Dr Ian George on Procurement Transformation – Personal Growth

We’re delighted to feature the next post in the series on Procurement Transformation from Dr Ian George. Ian is a senior partner and practising consultant at Agile Partners, has an engineering background, and has worked in procurement for the past 20 years. His doctorate looked in detail at procurement transformation programmes. In this post he looks at Personal Growth. 

Competence is the application of skill, knowledge and experience to deliver specified outcomes. Most people demonstrate this by presenting their CV with a few lines about what they have done and a few pages about the courses they have been on. For anyone tasked with procuring a full complement of capable people this inverse proportionality can be a great filter for sifting the wheat from the chaff. Personal development is about carefully managing the mix between theory and its practical application in a way that yields demonstrable results. I often look at examination results and wonder how they can rise year after year. In 2010 in the UK it was the 23rd year in a row; a statistical probability of 1.2x10-7 or put another way, a bit unlikely. The dumbing down of courses at all levels has been rampant for many years. As such, the CV is no longer the dependable barometer of past or potential achievement.

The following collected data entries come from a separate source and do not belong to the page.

Cu2CdGeTe2S2 (No. 5) by the study of doping limits (r²SCAN, against HSE06's band edges) => n-type Fermi-level limit below E_C 0.42 eV, p-type Fermi-level pinning energy above the valence-band maximum 0.01 eV, larger of the n-type and p-type doping limits 0.42 eV
K4P2O7 (No. 194) by HSE06 => calculated bandgap 5.37 eV
Bi2ZnO4 (C2/m) by r²SCAN+rVV10 => bulk elastic modulus 71 GPa
Ba8Pt8WTe7O48 (No. 149), (11-20) surface by r2SCAN => surface formation energy 1.62 J m-2
La3Mg5 (No. 65) by r2SCAN => bulk elastic modulus 34 GPa
Nb6PtCu (No. 200), (111) surface by r2SCAN => surface formation energy 2.34 J m-2
LiAlSe2 (No. 33) by HSE06 => calculated E_g^dir 4.17 eV, bandgap calculated with spin–orbit coupling (SOC) 4.05 eV; vs expt.: band gap 3.6 eV (powder, optical band gap)
AgAu7 (No. 225), (110) surface by r²SCAN+rVV10 => work function φ 5.01 eV
Y2Pd6Sn (P-3m1) by r²SCAN+rVV10 => E_form -0.77 eV atom⁻¹
Ba3CeRu2O9 (P63/mmc) by r2SCAN (remark: the magnetic order is undecided) => maximum local moment m_max 0.78 μ_B, volume magnetization μ_0M 0.00 T
AgNbO3 (No. 63) by r²SCAN+rVV10 => D_calc 6.89 g/cm^3, formation energy ΔE_cp relative to the most competing phases 8 meV per atom, crystal binding energy relative to isolated atoms 5.81 eV atom⁻¹; vs expt.: AgNbO3 (phase not stated): density 6.8 g/cm³ (theoretical (X-ray) density)
PdSbAs (No. 198) by r²SCAN+rVV10 => E_form -0.35 eV atom⁻¹
Pr2Tb3Si4 (No. 62) by r2SCAN (remark: 4f moments left out) => maximum local moment m_max 0.14 μ_B, volume magnetization μ_0M 0.07 T, abs((N_↑ − N_↓)/(N_↑ + N_↓)) at E_F 32 %, E(lowest non-FM order) − E(FM) 6 meV per magnetic atom
1T-Li2MnO2 by r²SCAN+U => D_calc 3.65 g/cm^3, formation energy ΔE_cp relative to the most competing phases 6 meV per atom
post-perovskite NaMgF3 by r²SCAN+rVV10 => calculated bandgap 7.94 eV
Nd3IrSi2 (No. 62), (100) surface by r2SCAN => surface formation energy 1.06 J m-2
AuAlS2 (No. 122) by r²SCAN, harmonic => r2SCAN-calculated lowest optical vibrational frequency at Γ (minus sign for imaginary modes) -51 cm⁻¹, highest optical phonon frequency at the Gamma point calculated with r2SCAN without LO/TO splitting 445 cm⁻¹, minimum r2SCAN phonon frequency at cell-doubling zone-boundary points (negative if imaginary) -23 cm⁻¹, frequency of the most unstable phonon mode from r2SCAN (negative, or 0 if all modes are stable) -51 cm⁻¹, ω_max (r2SCAN) 489 cm⁻¹
LaAu3 (P63/mmc) by r2SCAN => D_calc 13.35 g/cm^3, crystal binding energy relative to isolated atoms 4.29 eV atom⁻¹, density of states at the Fermi energy 0.36 per eV per atom
paramontroseite VO2, (101) surface by the study of adsorption in HSE06 (starting from r²SCAN's structures) => OH adsorption energy (HSE06) 0.25 eV
TbCuTe2 (No. 156) by r2SCAN => splitting between the lowest and next conduction bands at the conduction band minimum 1.91 eV, closest approach in energy of the top valence band to the next lower band around the VBM 0.00 eV, effective hole mass m_h* along the direction of smallest mass 0.30 m_0, hole effective mass in the heaviest direction 0.57 m_0, depth of the highest opposite-spin valence state below the valence band maximum 0.00 eV, energy separation between the highest and second-highest valence bands at the VBM k-point 0.01 eV
TiSn7O16 (Immm) by r2SCAN => calculated bandgap 2.33 eV
TlSnS3 (No. 2) by r2SCAN => mean atomic volume 27.6 Å3/atom
CoAl2O4 (No. 227) by r2SCAN => maximum local moment m_max 2.43 μ_B, volume magnetization μ_0M 0.00 T, E(lowest non-FM order) − E(FM) -17 meV per magnetic atom; vs expt.: ordered moment 1.9 μB (spinel, for Co, 3 K, neutron powder diffraction)
Hf3Pd2In3 (No. 189) by r2SCAN => bulk elastic modulus 125 GPa
K2Ni3F8 (No. 166) by r²SCAN+U => E_form -2.52 eV atom⁻¹
ZrNiAl-type ScRuSi by PBEsol => E_form -0.95 eV atom⁻¹
L21 ScNi2Ga by r2SCAN => elongation of the crystal's equilibrium form 1, flatness of the Wulff polyhedron 1, average surface energy γ_avg of the Wulff particle 1.506 J m-2, formation energy at a particle size of 5 nm -0.395 eV atom⁻¹, particle sphericity from the Wulff construction 0.91
PrSF (No. 129) by r²SCAN+rVV10 => E_form -3.40 eV atom⁻¹
TiGeSi (No. 63), (151) surface by r2SCAN => surface formation energy 1.31 J m-2
MgV3O6 (No. 12) by r2SCAN => total magnetic moment per atom 0.00 Bohr magnetons per atom
Sc5Ge2 (No. 15), (20-1) surface by r2SCAN => E_ad (intact NH3, r2SCAN) -1.31 eV
ε-Ag2V4O11, neutral oxygen vacancy (Vac_O) by r²SCAN+rVV10 (remark: unsure) => ΔM_tot per vacancy 0.00 μ_B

Rarely does training tend to pose any major issues for delegates as long as the material presented is comprehensive enough to guide them through the course. It’s often seen as a bonus if the relationship to their activities back at the workplace reminds them of the reason they are there. The main problems with training and development programmes tend to occur during the implementation phases, the time when the organisation is hoping to get a return on its investment, where the lack of experience impedes people’s ability to confidently select the most appropriate course of action. Although training provides a foundation of knowledge on which to base decisions, the nuances of individual situations present unknown issues that cannot be feasibly mitigated within a classroom environment. Therefore, the provision of expertise within the workplace is an expedient necessity rather than a lavish luxury. This can be an investment if students leave the classroom knowing that the expectations placed on them will be different when they get back, as will the environment within which they will be expected to operate.

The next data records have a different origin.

Calculated properties

Q: What does HSE06 give for molybdenum diarsenide in Cmc2₁, #36 (pressurized to 3 GPa)?
A: The density of states within about 0.2 eV of the Fermi level is 0.091 states/eV per atom.

In the lab, Ga0.5In0.5As (alloy) shows a band gap of 0.8 eV (polycrystal, 100 K, direct, n = 5e16 to 2.5e18 cm-3, photoconductivity).
Q: What does HSE06 give for InGaAs2 in R-3m (+1.5% biaxial strain in the (11-20) plane, other dimensions held)?
A: The calculated band gap is 0.00 eV.

Task: estimate the r2SCAN result for Fe₂Ni in Immm, #71 (remark: doubtful: it relaxed to a cell whose proportions differ from the given one's by over 8%).
Answer: net magnetic moment 2.16 μB/atom

Q: What does PET-OMat-S (machine-learned potential) give for B₄CoNi₂Pd in Pm, #6?
A: The bulk modulus is 250 GPa.

Task: estimate the HSE06 result for PPbPt₅ in P4/mmm, #123 (-1.2% isotropic strain within the (110) plane).
Answer: calculated band gap 0.00 eV

Q: What does HSE06+D3 give for F₂H₂Sn in C2/c, #15 (pressurized to 4 GPa)?
A: The calculated smallest direct gap is 6.948 eV and the hole mass (harmonic mean over directions) is 0.758 m_e.

Task: estimate the HSE06 result for Be₂Hg₅S₈Zn in C2, #5.
Answer: density 6.441 g/cm³, mean distance to the nearest neighbour 2.271 Å, lattice constant a 7.932 Å, lattice constant b 11.00 Å, lattice constant c 7.936 Å and β of the conventional cell 90.01 °

In the lab, C2H2N6O4 (P21/c) at ambient pressure shows a volume of 11.47 Å³/atom (293 K, diffraction).
Q: What does r2SCAN+D3(BJ) give for C2H2N6O4 in P21/c (at 6 GPa)?
A: The volume is 8.9 Å³/atom.

Q: What does PBEsol give for Mo₂Ni in I4/mcm, #140 (-1.6% isotropic strain within the (001) plane)?
A: The volume is 13.5 Å³/atom.

Task: estimate the r2SCAN+rVV10 result for VNb2S3Se3 in P3m1.
Answer: net magnetic moment 0.13 μB/atom

Task: estimate the r2SCAN result for CrHf₅N₆ in C2/m, #12 (remark: not the ground state; doubtful: the run may have ended in a false, metastable or unconverged electronic or spin state).
Answer: density of states within about 0.4 eV of the Fermi level 0.491 states/eV per atom and largest spin moment on one atom 0.000 μB

Q: What does PBEsol give for SrCaS2O8 in R-3 (+1.6% uniaxial strain along [0001])?
A: The hole mass (harmonic mean over directions) is 2.597 m_e, the energy relative to the unstrained cell is 0.293 meV/atom and the uniaxial stress, positive in tension is 0.723 GPa.

Experiment gives NpSn3 (Pm-3m) an ordered moment of 0.3 μB (AuCu3 type, for Np, Mössbauer resonance).
Task: estimate the HISS result for NpSn₃ in Pm-3m, #221.
Answer: density of states within about 0.4 eV of the Fermi level 0.442 states/eV per atom and largest spin moment on one atom 3.924 μB

Task: estimate the mBEEF result for pyrite iridium oxide (+3% (001) biaxial strain, out-of-plane dimension fixed).
Answer: density of states within about 0.4 eV of the Fermi level 0.658 states/eV per atom

Experimentally, unstrained PdSe2 (Pbca) has a volume of 21.20 Å³/atom (diffraction).
Task: estimate the optPBE-vdW result for palladium diselenide in P2₁/c, #14 (-2% isotropic strain within the (010) plane).
Answer: volume 22.6 Å³/atom

Q: What does HISS give for WC-type molybdenum monocarbide (+1.5% (0001) biaxial strain, out-of-plane dimension fixed)?
A: The density of states within about 0.2 eV of the Fermi level is 0.150 states/eV per atom.

Task: estimate the PBEsol+DMFT result for YCr2AlO6 in R3.
Answer: largest lasting moment of a d shell in the paramagnet 2.912 μB and largest instantaneous moment of a d shell 3.054 μB

Task: estimate the r2SCAN result for MnCoAl2 in P4/mmm (on the lattice of MnCoZn2).
Answer: net magnetic moment 0.99 μB/atom

Task: estimate the HISS result for As₅Cu₄Y₂ in I4/mmm, #139.
Answer: density of states within about 0.4 eV of the Fermi level 0.233 states/eV per atom

Task: estimate the PBEsol result for C₆Mo₂Si₃V in P3m1, #156 (+3% [1-100] uniaxial strain).
Answer: volume 11.3 Å³/atom

Q: What does SevenNet-0 (machine-learned potential) give for calcite-type iron borate (+2% [0001] uniaxial strain)?
A: The energy relative to the unstrained cell is 1.705 meV/atom and the uniaxial stress, positive in tension is 2.951 GPa.

Task: estimate the MACE-MPA-0 (machine-learned potential) result for NiRuSi₃Ti in Pm, #6.
Answer: formation energy -0.50 eV/atom

Q: What does LDA give for BaBi₂Sn in Cmcm, #63 (+3% isotropic strain within the (100) plane)?
A: The calculated band gap is 0.00 eV.

Task: estimate the PBEsol result for FeCo3Zn4 in P4/mmm (-3% biaxial strain in the (001) plane).
Answer: volume 11.5 Å³/atom

Q: What does PBEsol give for As₃Fr₈Pd₄Sb in Imm2, #44?
A: The density of states within about 0.4 eV of the Fermi level is 0.598 states/eV per atom.

Q: What does MACE-MPA-0 (machine-learned potential) give for GeMg₂O₆Sn₃ in Cm, #8?
A: The volume is 17.8 Å³/atom.

Task: estimate the HSE06 result for BiGaMg₂O₆ in R3, #146.
Answer: mean electron effective mass 0.36 m_e

Task: estimate the HSE06 result for Co₇Hf₂ in C2/m, #12 (remark: doubtful: it relaxed to a cell whose proportions differ from the given one's by over 8%).
Answer: calculated band gap 0.00 eV

Task: estimate the PBEsol result for ordered Si₀.₁₂₅Ge₀.₈₇₅ in P-4m2, #115 (pressurized to 1.5 GPa).
Answer: calculated smallest direct gap 0.479 eV

Q: What does GW (G0W0@r2SCAN) give for MgMn4Se2Te3 in I-4m2 (spins alternating (100) planes)?
A: The calculated band gap is 3.09 eV.

Q: What does mTASK give for Mo₂Se₃Te₅W₂ in Cm, #8 (remark: doubtful)?
A: The hole mass (harmonic mean over directions) is 1.096 m_e.

In the lab, TiAl3 (I4/mmm) shows a C44 of 92 GPa (tetragonal, single crystal), a Poisson's ratio of 0.196 (ultrasonic pulse echo) and a Debye temperature of 681 K (single crystal, 295 K, from elastic constants, ultrasonic velocities).
Q: What does EAM (force field) give for D022 TiAl3 in I4/mmm (remark: doubtful: it relaxed to a cell whose proportions differ from the given one's by over 8%)?
A: The elastic constant C44 is 24.45 GPa, the Poisson's ratio (Hill average) is 0.316, the longitudinal speed of sound in a polycrystal is 4.922 km/s, the transverse speed of sound in a polycrystal is 2.552 km/s and the elastic Debye temperature is 330.3 K.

The critical issue is one of balancing the immediate support needs of individuals with their need to experience problems and work through them. In some situations this can lead to malcontent and a refocusing of priorities onto the needs of the struggling individual rather than the organisation and its objectives. This can be hugely detrimental to the aims of the development strategy and thus some work may be needed with the leadership team, as sponsors, to ensure they maintain a balanced competency development emphasis on the organisation, its people and the outcomes that should be unambiguously demanded.

I once had experience of working with the leadership team of a multinational to help them understand their role in leveraging the Six Sigma programme that had been launched. It was with incredulity that I discovered over 100 Green Belt students working independently of each other on almost identical projects across the world in a company that was losing hundreds of millions of dollars a year. Train people and make it a virtue to learn, but make sure those competencies are demonstrated back in the workplace in terms of both practice and outcomes before anyone gets credit for the courses they attend.